[[ PAGE TEXT open ]]

In the sequel to my current novel, A Melody for Adrian, the main characters have something major happen to them on September 18. So imagine the thoughts running through my head when I found out I could see my Idol in Nashville, Tennesse on September 18th of this year. I felt like fate was knocking me upside the head and saying, "Get your ass there!". My daughter, Kayla, convinced me we should make the trip even though I knew as soon as I bought tickets, he would probably book dates in Florida. (he did) But it was after all, my 50th birthday . . . and it was after all September 18th. So why the hell not? I put all my money I'd been hoarding from doing photoshoots together and Kayla diligently got on Ticketmaster and secured our VIP passes!
It didn't seem real for many months. From April to September seemed like a lifetime. But during that time, my book was accepted for publication. It seemed to be another sign that my life was pointed in a positive direction and I was on a collision course to meet my writing inspiration. I decided I had to dress not for a rock concert but for meeting someone of great importance to me. No jeans as I had worn to previous shows. No way. The VIP experience deserved better. Bought a great swing dress from Unique Vintage and added a fancy corset from Subculture at the Avenues Mall. My daughter did my make up and I felt fabulous even though I appeared to be way overdressed! I thought about what I would say to him. Thought about how I would pose in the photo with him. Worried that I might get overwhelmed and cry or stammer over what to say to him.

[[ PAGE TEXT closed ]]

WORK ORDER: List every kind of garment mentioned in the text about the Nashville trip, including any the narrator decided not to wear.

[[ DATA TO EXAMINE open ]]

Cu₂GeS₂Se₂Zn in No. 31, Hᵢ, at the allowed chemical potentials that minimize its formation energy / ML-r²SCAN with HSE06 band edges (remark: further charges may be stable) / defect formation enthalpy with the Fermi energy at midgap: 1.9 eV
B₁₂CaMg in No. 123, migration of the Ca vacancy, ion charge: 2, path: the easiest / ML-r²SCAN on a learned potential's paths / activation energy for migration: 2.5 eV
cubic RbF(100)/cubic PbS(100) interface / ML-r²SCAN+rVV10 with HSE06 band edges / VBM of RbF relative to PbS: -4.3 eV
amorphous Ge28Ga13Sb23Se36 / ML-r²SCAN+rVV10 (remark: a learned potential made the glass) / Young's modulus: 38 GPa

Predictions of a model fitted to DFT for known or invented materials (not first-principles results)

At the ML-r2SCAN+rVV10 level, orthorhombic Ba₁₅TiO₁₇ (Pmm2) (at 300 K) shows an isotopically pure κ_ph of 1.5 W/m-K. According to ML-r2SCAN+rVV10, the (100) surface of monoclinic Tl₂Mn₃Cl₈ (C2/m) has an ionization potential (IP) of 5.4 eV.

[[ DATA TO EXAMINE closed ]]

WRITTEN RESPONSE:
- Jeans
- Swing dress
- Corset